My (probably naïve) question is whether we can avoid the tricks presented above by modelling the selection equations as-is. That is, do Bayesian models all us to directly model a) the missing values of Y and b) the effect of Y on observing Y in such a way that recovers the correct value of the effect of X on Y? Given no one (to my knowledge) has taken this approach, I assume that these is something fundamentally wrong with it. But it’s not obvious to me why that would be the case, so I’m curious what others think.

We want to model f(Y|X) but have to contend with g(Z|Y,X) (where Z is the missing data indicator), meaning we have to model the joint distribution h(Y,Z|X). The selection model approach factorizes the joint distribution as h(Y,Z|X) = f(Y|X) g(Z|Y,X), which recovers the model of interest (f(Y|X)) while adjusting for the selection process (g(Z|Y,X)). Say we assume f() is linear, we have \hat{Y} = \alpha_y + X \beta_{xy}. The missing indicator, Z, is binary, so say we use a logistic model, \hat{Z} = logit^{-1}(\alpha_z + X \beta_{xz} + Y \beta_{yz}). If we use the complete data (dropping cases missing Y), then we have no information to estimate \beta_{yz} and, in fact, no variation on Z. A natural way of handling this in a Bayesian model is to treat missing Y and \beta_{yz} as parameters (as in the model below). Alternatively, we can constrain \beta_{yz} to a particular value and conduct a sensitivity test to see how much \beta_{xy} is dependent on the selection assumption.

    int N;

    vector[N] X;
    vector[N] Y;
    array[N] int<lower = 0, upper = 1> Z; // Observed?

    int O; // Number of missing observations
    array[O] int<lower = 1, upper = N> I; // Missing indicators
    // Model for Y
    real alpha_y;
    real beta_xy;
    real<lower = 0> sigma_y;

    vector[O] Y_miss;

    // Model for Z
    real alpha_z;
    real beta_xz;
    real beta_yz;
    // Fill-in estimates of missing values
    vector[N] Y_full = Y;
    Y_full[I] = Y_miss;

    // Priors
    alpha_y ~ normal(0, 10);
    beta_xy ~ normal(0, 10);
    sigma_y ~ normal(0, 10);

    alpha_z ~ normal(0, 2.5);
    beta_xz ~ normal(0, 2.5);
    beta_yz ~ normal(0, 2.5);

    // Likelihood
    Y_full ~ normal(alpha_y + X * beta_xy, sigma_y);
    Z ~ bernoulli_logit(alpha_z + X * beta_xz + Y_full * beta_yz);

The code and plot below shows the performance of estimating \beta_{xy} (\rho, in the code) from 10 unique draws of the parameters, 1000 replications from each parameter set. “Complete” refers to using the complete data. “Optimum” refers to the model where I pass the true value of \beta_{yz}. “Prior” freely estimates \beta_{yz}, but sets the mean of the prior to half of the true value. “Freely estimate” does the same thing but sets the prior mean to 0. And “Listwise” deletes all cases missing Y.

# Simulated data
mvrnorm <- MASS::mvrnarm

nobs <- 250
rho <- runif(1, -1, 1)
alpha_z <- runif(1, -2, 2)
beta_yz <- runif(1, -5, 5)

xy_mat <- mvrnorm(nobs, mu = c(0,0), Sigma = matrix(c(1, rho, rho, 1), nrow = 2))
xy_df <- data.frame(x = xy_mat[,1],
                    y = xy_mat[,2],
                    z = rbinom(nobs, 1, p = plogis(alpha_z + xy_mat[,2] * beta_yz)))
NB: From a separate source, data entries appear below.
Simulation summary

crystal, space group, method, shortest distance from Yb to its first shell of neighbours [Å], longest distance from Yb to its first shell of neighbours [Å]
monoclinic LaYbH₂O₄, #6, HSE06, 2.246, 2.448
DFT results

Within r2SCAN, Ca1 Mg1 S2 (No. 166) is found to have a G-modulus of 45 GPa and a Young's modulus of 112 GPa.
compound & symmetry & functional & result \\
\hline
Au$_4$AgCu & C2/m & r²SCAN & unscreened plasma energy of free electrons 7.97 eV; least unscreened plasma energy over polarisations 7.59 eV; plasmonic quality −ε1/ε2 at 633 nm 2.5; sunlight absorbed by an opaque piece 21 %; daylight through a 10 nm film 51 %; width of hyperbolic range 0.00 eV \\
AlZn$_3$Hf$_4$ & Pmm2 & r²SCAN & unscreened plasma energy of free electrons 4.32 eV; least unscreened plasma energy over polarisations 2.73 eV; lowest plasmon 16.49 eV; sunlight absorbed by an opaque piece 46 %; daylight through a 10 nm film 37 %; width of hyperbolic range 0.00 eV \\
Hf3RhPd2Al3 & P-62m & r²SCAN & unscreened plasma energy of free electrons 3.23 eV; least unscreened plasma energy over polarisations 1.73 eV; lowest plasmon 16.79 eV; sunlight absorbed by an opaque piece 46 %; daylight through a 10 nm film 18 %; width of hyperbolic range 0.21 eV \\
Bi$_2$Pt$_2$Sr & P2$_1$/m & r2SCAN+rVV10 & unscreened plasma energy of free electrons 3.53 eV; least unscreened plasma energy over polarisations 2.57 eV; lowest plasmon 11.43 eV; plasmonic quality −ε1/ε2 at 633 nm 0.16; sunlight absorbed by an opaque piece 44 %; daylight through a 10 nm film 36 % \\
Zr$_8$C$_3$ON$_4$ & R$\bar{3}$m & r²SCAN & unscreened plasma energy of free electrons 5.32 eV; least unscreened plasma energy over polarisations 5.06 eV; lowest plasmon 2.58 eV; width of clear window above plasmon 0.00 eV; plasmonic quality −ε1/ε2 at 633 nm 1.7; sunlight absorbed by an opaque piece 33 % \\
La5AlTe4 & I4/m & r2SCAN+rVV10 & unscreened plasma energy of free electrons 2.89 eV; least unscreened plasma energy over polarisations 2.72 eV; lowest plasmon 10.58 eV; sunlight absorbed by an opaque piece 61 %; daylight through a 10 nm film 55 %; width of hyperbolic range 0.00 eV \\
BiSn$_2$Pt$_3$ & Cmcm & r²SCAN & unscreened plasma energy of free electrons 4.76 eV; least unscreened plasma energy over polarisations 4.30 eV; lowest plasmon 14.48 eV; plasmonic quality −ε1/ε2 at 633 nm 0.67; sunlight absorbed by an opaque piece 31 %; daylight through a 10 nm film 26 % \\
Mg2Pd2Zn15 & R-3m & r²SCAN & unscreened plasma energy of free electrons 4.64 eV; lowest plasmon 12.13 eV; plasmonic quality −ε1/ε2 at 633 nm 0.82; sunlight absorbed by an opaque piece 24 %; daylight through a 10 nm film 15 %; width of hyperbolic range 0.00 eV \\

xy_df$y_obs <- ifelse(xy_df$z == 1, xy_df$y, 0) # Treat missing Y as 0
xy_df$z <- c('Missing', 'Observed')[xy_df$z+1]

ggplot(xy_df, aes(y, group = z, fill = z)) +
  geom_histogram(position = 'identity', alpha = 0.5, color = rgb(0,0,0,0)) +
  theme_bw() +
  scale_fill_brewer(palette = 'Set1')

model_list <- list(
  N = nrow(xy_df),
  Y = xy_df$y_obs,
  X = xy_df$x,
  Z = xy_df$z,

  O = nrow(xy_df) - sum(xy_df$z),
  I = (1:nrow(xy_df))[xy_df$z == 0],

The model seems to work in fairly simple tests across a variety of values for the model parameters. Obviously, if you constrain \beta_{yz} to be the correct value, it performs well. That seems to support the idea of using this model for sensitivity analyses (which are common in MNAR settings). But, even when freely-estimated, the model seems to perform well: wider confidence intervals, but good coverage and lower bias and RMSE than listwise deletion.

I want to believe that handling MNAR data with Bayesian models can be this simple, but I’m hesitant before further confirmation. If anyone has some insight, I’d appreciate hearing it. In the meantime, I’ll look for some published cases to compare it to.
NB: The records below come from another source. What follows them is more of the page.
| Crystal | Space group | Theory | Result |
|---|---|---|---|
| Hf2CH2 | P-3m1 | DFT (r2SCAN) | lowest principal value of ρe-ph at room temperature from the r2SCAN functional 7.19 micro-ohm cm; r2SCAN electrical resistivity anisotropy ratio (max/min) 1.03; r2SCAN electron-phonon resistivity at 77 K in the Ziman approximation 0.84 micro-ohm cm; temperature coefficient of the phonon-limited resistivity at room temperature 0.456 % per K; r2SCAN Drude scattering time τ at room temperature 30.6 fs; plasma energy ħω_p (r2SCAN) 4.69 eV |
| TaBeB | No. 194 | DFT (r2SCAN) | lowest principal value of ρe-ph at room temperature from the r2SCAN functional 9.40 micro-ohm cm; r2SCAN electrical resistivity anisotropy ratio (max/min) 1.08; r2SCAN electron-phonon resistivity at 77 K in the Ziman approximation 1.01 micro-ohm cm; temperature coefficient of the phonon-limited resistivity at room temperature in r2SCAN 0.460 % per K; r2SCAN Drude scattering time τ at room temperature 58.1 fs; plasma energy ħω_p (r2SCAN) 2.92 eV |
| TiNbAlB6 | P-6m2 | DFT (r2SCAN) | lowest principal value of ρe-ph at room temperature from the r2SCAN functional 12.20 micro-ohm cm; r2SCAN electrical resistivity anisotropy ratio (max/min) 2.07; resistivity due to phonon scattering at 77 K, calculated with Ziman's formula 0.77 micro-ohm cm; temperature coefficient of the phonon-limited resistivity at room temperature in r2SCAN 0.492 % per K; r2SCAN Drude scattering time τ at room temperature 19.2 fs; plasma energy ħω_p (r2SCAN) 4.15 eV |
| ThFeCoSi2 | No. 119 | DFT (r2SCAN) | lowest principal value of ρe-ph at room temperature from the r2SCAN functional 8.44 micro-ohm cm; r2SCAN electrical resistivity anisotropy ratio (max/min) 2.81; r2SCAN electron-phonon resistivity at 77 K in the Ziman approximation 1.95 micro-ohm cm; temperature coefficient of the phonon-limited resistivity at room temperature in r2SCAN 0.388 % per K; r2SCAN Drude scattering time τ at room temperature 24.0 fs; plasma energy ħω_p (r2SCAN) 3.72 eV |
| Ti6B2C3O2 | R-3m | DFT (r2SCAN) | lowest principal value of ρe-ph at room temperature from the r2SCAN functional 14.24 micro-ohm cm; r2SCAN electrical resistivity anisotropy ratio (max/min) 4.40; resistivity due to phonon scattering at 77 K, calculated with Ziman's formula 0.95 micro-ohm cm; temperature coefficient of the phonon-limited resistivity at room temperature in r2SCAN 0.465 % per K; r2SCAN Drude scattering time τ at room temperature 14.0 fs; plasma energy ħω_p (r2SCAN) 4.27 eV |
| Sc3O4 | No. 221 | DFT (r2SCAN) | lowest principal value of ρe-ph at room temperature from the r2SCAN functional 16.97 micro-ohm cm; r2SCAN electrical resistivity anisotropy ratio (max/min) 1.00; resistivity due to phonon scattering at 77 K, calculated with Ziman's formula 0.61 micro-ohm cm; temperature coefficient of the phonon-limited resistivity at room temperature in r2SCAN 0.493 % per K; r2SCAN Drude scattering time τ at room temperature 14.4 fs; plasma energy ħω_p (r2SCAN) 4.48 eV |
| CaZn2Al2 | I4/mmm | DFT (r2SCAN) | lowest principal value of ρe-ph at room temperature from the r2SCAN functional 7.88 micro-ohm cm; r2SCAN electrical resistivity anisotropy ratio (max/min) 1.31; r2SCAN electron-phonon resistivity at 77 K in the Ziman approximation 1.12 micro-ohm cm; temperature coefficient of the phonon-limited resistivity at room temperature in r2SCAN 0.377 % per K; r2SCAN Drude scattering time τ at room temperature 14.1 fs; plasma energy ħω_p (r2SCAN) 6.37 eV |
| Ni3PtZn4 | No. 47 | DFT (r2SCAN) | lowest principal value of ρe-ph at room temperature from the r2SCAN functional 2.88 micro-ohm cm; r2SCAN electrical resistivity anisotropy ratio (max/min) 2.05; r2SCAN electron-phonon resistivity at 77 K in the Ziman approximation 0.73 micro-ohm cm; temperature coefficient of the phonon-limited resistivity at room temperature in r2SCAN 0.357 % per K; Drude scattering time τ at room temperature 29.1 fs; plasma energy ħω_p (r2SCAN) 6.22 eV |
| Sc3P2S | No. 71 | DFT (r2SCAN) | lowest principal value of ρe-ph at room temperature from the r2SCAN functional 13.35 micro-ohm cm; r2SCAN electrical resistivity anisotropy ratio (max/min) 1.06; r2SCAN electron-phonon resistivity at 77 K in the Ziman approximation 1.08 micro-ohm cm; temperature coefficient of the phonon-limited resistivity at room temperature in r2SCAN 0.409 % per K; r2SCAN Drude scattering time τ at room temperature 18.0 fs; plasma energy ħω_p (r2SCAN) 4.44 eV |
| HfBeBC | No. 164 | DFT (r2SCAN) | lowest principal value of ρe-ph at room temperature from the r2SCAN functional 25.97 micro-ohm cm; r2SCAN electrical resistivity anisotropy ratio (max/min) 1.15; r2SCAN electron-phonon resistivity at 77 K in the Ziman approximation 2.23 micro-ohm cm; temperature coefficient of the phonon-limited resistivity at room temperature 0.510 % per K; r2SCAN Drude scattering time τ at room temperature 11.4 fs; plasma energy ħω_p (r2SCAN) 3.98 eV |
| Ti4NbCN4 | No. 139 | DFT (r2SCAN) | lowest principal value of ρe-ph at room temperature from the r2SCAN functional 21.63 micro-ohm cm; r2SCAN electrical resistivity anisotropy ratio (max/min) 1.11; r2SCAN electron-phonon resistivity at 77 K in the Ziman approximation 1.98 micro-ohm cm; temperature coefficient of the phonon-limited resistivity at room temperature in r2SCAN 0.424 % per K; r2SCAN Drude scattering time τ at room temperature 4.4 fs; plasma energy ħω_p (r2SCAN) 7.09 eV |
| ScMgAu2 | No. 123 | DFT (r2SCAN) | lowest principal value of ρe-ph at room temperature from the r2SCAN functional 12.05 micro-ohm cm; r2SCAN electrical resistivity anisotropy ratio (max/min) 1.24; r2SCAN electron-phonon resistivity at 77 K in the Ziman approximation 2.94 micro-ohm cm; temperature coefficient of the phonon-limited resistivity at room temperature in r2SCAN 0.346 % per K; r2SCAN Drude scattering time τ at room temperature 8.4 fs; plasma energy ħω_p (r2SCAN) 6.48 eV |
| Cu3Ga3Al | No. 164 | DFT (r2SCAN) | lowest principal value of ρe-ph at room temperature from the r2SCAN functional 7.92 micro-ohm cm; r2SCAN electrical resistivity anisotropy ratio (max/min) 1.69; r2SCAN electron-phonon resistivity at 77 K in the Ziman approximation 1.52 micro-ohm cm; temperature coefficient of the phonon-limited resistivity at room temperature in r2SCAN 0.360 % per K; r2SCAN Drude scattering time τ at room temperature 11.3 fs; plasma energy ħω_p (r2SCAN) 6.88 eV |
| Lu2BC2 | No. 139 | DFT (r2SCAN) | lowest principal value of ρe-ph at room temperature from the r2SCAN functional 12.69 micro-ohm cm; r2SCAN electrical resistivity anisotropy ratio (max/min) 3.05; r2SCAN electron-phonon resistivity at 77 K in the Ziman approximation 2.55 micro-ohm cm; temperature coefficient of the phonon-limited resistivity at room temperature in r2SCAN 0.448 % per K; r2SCAN Drude scattering time τ at room temperature 12.2 fs; plasma energy ħω_p (r2SCAN) 4.18 eV |
| SrB3C3 clathrate | - | DFT (r2SCAN) | lowest principal value of ρe-ph at room temperature from the r2SCAN functional 49.24 micro-ohm cm; r2SCAN electrical resistivity anisotropy ratio (max/min) 1.00; resistivity due to phonon scattering at 77 K, calculated with Ziman's formula 3.49 micro-ohm cm; temperature coefficient of the phonon-limited resistivity at room temperature in r2SCAN 0.477 % per K; r2SCAN Drude scattering time τ at room temperature 3.8 fs; plasma energy ħω_p (r2SCAN) 5.13 eV |
| LiCuSi | No. 194 | DFT (r2SCAN) | lowest principal value of ρe-ph at room temperature from the r2SCAN functional 15.58 micro-ohm cm; r2SCAN electrical resistivity anisotropy ratio (max/min) 1.11; r2SCAN electron-phonon resistivity at 77 K in the Ziman approximation 3.15 micro-ohm cm; temperature coefficient of the phonon-limited resistivity at room temperature in r2SCAN 0.357 % per K; r2SCAN Drude scattering time τ at room temperature 6.3 fs; plasma energy ħω_p (r2SCAN) 6.83 eV |
| NdZn4 | No. 63 | DFT (r2SCAN) | lowest principal value of ρe-ph at room temperature from the r2SCAN functional 26.28 micro-ohm cm; r2SCAN electrical resistivity anisotropy ratio (max/min) 1.26; r2SCAN electron-phonon resistivity at 77 K in the Ziman approximation 6.00 micro-ohm cm; temperature coefficient of the phonon-limited resistivity at room temperature in r2SCAN 0.348 % per K; Drude scattering time τ at room temperature 8.6 fs; plasma energy ħω_p (r2SCAN) 4.33 eV |
| Zr2BeB3 | No. 191 | DFT (r2SCAN) | lowest principal value of ρe-ph at room temperature from the r2SCAN functional 10.20 micro-ohm cm; r2SCAN electrical resistivity anisotropy ratio (max/min) 1.46; r2SCAN electron-phonon resistivity at 77 K in the Ziman approximation 0.67 micro-ohm cm; temperature coefficient of the phonon-limited resistivity at room temperature 0.495 % per K; r2SCAN Drude scattering time τ at room temperature 18.5 fs; plasma energy ħω_p (r2SCAN) 4.81 eV |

Hi, I agree your model looks reasonable. I however don’t see it in such a stark contrast to previous work - notably, the Du et al. model seems almost identical. The only differences I see in Du et al. is that they

a) use a custom Gibbs sampler which they derive (which you don’t need to as Stan is likely to work quite well for this problem) and
b) also explicitly include the “propensities” for missingness (\mathbf{r^*} in the paper) in the model. From briefly reading the paper I am not sure what they gain by this, it appears those can be easily marginalized out as you do. Maybe those are needed to make the Gibbs sampler work, but that’s just a guess.
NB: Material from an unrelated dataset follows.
r²SCAN+D3(BJ) run on Rb3PtO4 (I4/mmm), neutral Rb interstitial, 32-atom cell, from the pure elements finished: formation energy = 0.18 eV
r²SCAN+rVV10 run on LaPbSbO₆ (P312, No. 149), point defect Cuᵢ (q = 0), pure-element reservoirs, 27-atom supercell (remark: doubtful: it includes the strain energy of another functional's geometry) finished: formation energy = 1.56 eV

More generally, I think a potential caveat for this class of approaches is that you still need to assume that the covariates are not missing at all (or missing at random) and you introduce additional assumptions about the mechanism for missingness which might be hard to verify/justify. So it can likely be useful in specific cases, but is also likely not a definitive solution for many/most cases…

Does that make sense?

Good luck with further work on the model!

1 Like

Thank you for the feedback, @martinmodrak . This idea has been rolling around in my head for a while now and just thought it better to throw it out there, so I appreciate the feedback on a more abstract, untested idea. I’m reassured to see that your initial perspective is similar to my own, notably

  1. The model looks reasonable (whether it performs well is another story)
  2. It’s conceptually similar to the model described by Du et al, though (hopefully) more efficient by not having to sample the latent probabilities

Thanks for making this point. I need to look a bit closer at how existing models for MNAR data work, not just their assumptions on the face of it. It’s possible this explicit assumption in my model is stricter than other forms.

And to make something clearer about the motivation, the main appeal of such a model is that it’s really easy to tack on to other models. Say you already have a linear model up-and-running in Stan but become concerned about the missing data process. You could (in theory) just add the model for the missing data indicator and otherwise keep the same model code, assumptions, etc… You wouldn’t need to reformulate the model as in the Heckman model, nor would you need to sample the latent probabilities as in Du et al.'s.